Despite the body corporate being a party to the management rights agreements (Agreements), they are usually only involved towards the end of the assignment process. If the process is not managed carefully, the rights and obligations of the body corporate can be affected.
In this article we discuss the stages of the assignment process, why the body corporate is involved, what rights the body corporate has, and how to help a body corporate in the assignment of management rights agreements.
What are the assignment stages?
The sale of a management rights business usually involves the following stages:
- Advertising the business for sale.
- Signing contracts (which are usually subject to a number of conditions).
- Accounting due diligence (checking the net profit of the business).
- Legal due diligence (checking the validity of the Agreements).
- Body Corporate consent.
It is ordinarily the case that it is only at step 6 that the body corporate will become involved.
Why is the body corporate involved?
Because the body corporate is a party to the Agreements the body corporate’s consent is required for the Agreements to be transferred to the buyer.
How is consent provided?
Consent is usually provided by the committee within 30 days of being provided with all of the relevant material needed to make a decision.
What can the body corporate do as part of the assignment?
The body corporate can:
- ask for an interview with, or meet, the buyer;
- ask questions of the buyer or for further information related to the assignment; and
- if appropriate, ask the buyer to carry out further training.
What information should be provided to the body corporate?
The body corporate is entitled to consider the following information:
- Character of the buyer and any related persons.
- Financial standing of the buyer.
- Proposed terms of the transfer.
- Competence, qualifications and experience of the buyer.
- Anything else the Agreements provide for.
The interview questions should relate to this information.
Usually this will include, resumes, references, credit checks, police checks, qualifications, details of the buyer’s financial position, details of any training, the proposed terms of the transfer and anything else the Agreements provide for.

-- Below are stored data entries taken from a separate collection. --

O 7.859 0.551 8.128
C 8.293 7.915 8.123
O 2.893 1.833 8.282
Si 3.865 0.567 8.495
Si 1.398 2.421 8.506
O 1.222 7.695 8.467
O 3.804 7.131 8.688
Si 9.757 7.09 8.82
Si 6.796 11.254 8.751
O 10.357 3.208 8.945
H 7.558 8.096 8.917
O 3.027 10.947 8.997
H 10.62 10.348 9.059
H 9.962 0.398 9.204
O 1.654 3.889 9.155
H 5.799 1.852 9.318
O 9.284 5.611 9.292
C 5.416 0.836 9.483
O 0.583 1.423 9.502
Si 2.427 7.421 9.499
C 10.385 11.228 9.672
O 7.627 10.524 9.949
Si 10.195 4.465 9.985
O 11.644 5.214 10.147
O 10.474 7.88 10.059
Si 1.099 4.823 10.341
O 2.029 6.158 10.444
O 2.644 8.755 10.408
Si 2.494 10.367 10.392
Si 11.916 0.382 10.586
H 5.199 0.754 10.554
O 0.956 10.795 10.641
Si 8.999 10.78 10.831
H 8.841 3.163 11.565
C 9.508 4.033 11.639
Si 10.049 8.005 11.623
O 3.441 10.963 11.613
O 1.073 3.955 11.688
H 6.506 4.338 11.757
H 6.424 6.093 11.761
O 9.398 9.491 11.759

A cell of the film with one added HF (16 C, 1 F, 33 H, 48 O and 32 Si atoms), relaxed in r2SCAN+rVV10:
130
Lattice="12.08 0.0068 0.0927 0.0092 11.5785 -0.2185 0.0942 -0.2168 11.8765" pbc="T T T"
O 8.805 7.117 0.012
O 11.397 1.343 0.064
O 8.531 0.597 0.21
H 10.286 3.935 0.341
O 2.386 2.019 0.397
C 6.638 5.408 0.442
H 1.21 9.564 0.398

How is the buyer’s financial standing proven?
The buyer’s financial standing can be proven by a number of means. This can include any of the following:
- Provision of statements of assets and liabilities.
- Confirmation that the buyer is purchasing the business without the involvement of a bank (if the buyer can purchase the business without a loan, this would show that they are of sufficient financial standing to operate the business.
- Confirmation that the buyer has obtained finance from a bank to complete the purchase of the business (if the buyer can pass the credit requirements of a bank, this would show that they are of sufficient financial standing to operate the business.
Is the information provided to the body corporate kept confidential?
The body corporate must keep all documents provided to it on the body corporate record. Interested persons have the right to inspect the body corporate record subject only to the material being defamatory or subject to legal professional privilege.
Is there any fee payable by the seller?
The seller must pay the:
- body corporate’s reasonable costs related to the application for the body corporate’s consent; and
- transfer fee (this is only payable if the consent to the assignment of the Agreements is given within 2 years of the seller buying the management rights business).
What can’t the body corporate do as part of the assignment?
The body corporate cannot:
- unreasonably delay or withhold consent to the assignment;
- receive a fee or consideration for approving the transfer other than reimbursement of its costs or the transfer fee (if applicable); or
- leverage the request for consent to renegotiate the management rights agreements – this can be asked of the seller and buyer (or by the seller and buyer) but cannot be insisted upon.
Should the body corporate get legal advice on the assignment?
The body corporate will be asked to sign legal documents that may affect its rights and obligations. For example – the body corporate may be asked to confirm something that is not legally correct or that requires general meeting (not committee) authorisation.
It is important that the body corporate obtains advice from a body corporate lawyer experienced in management rights transactions to protect its legal position.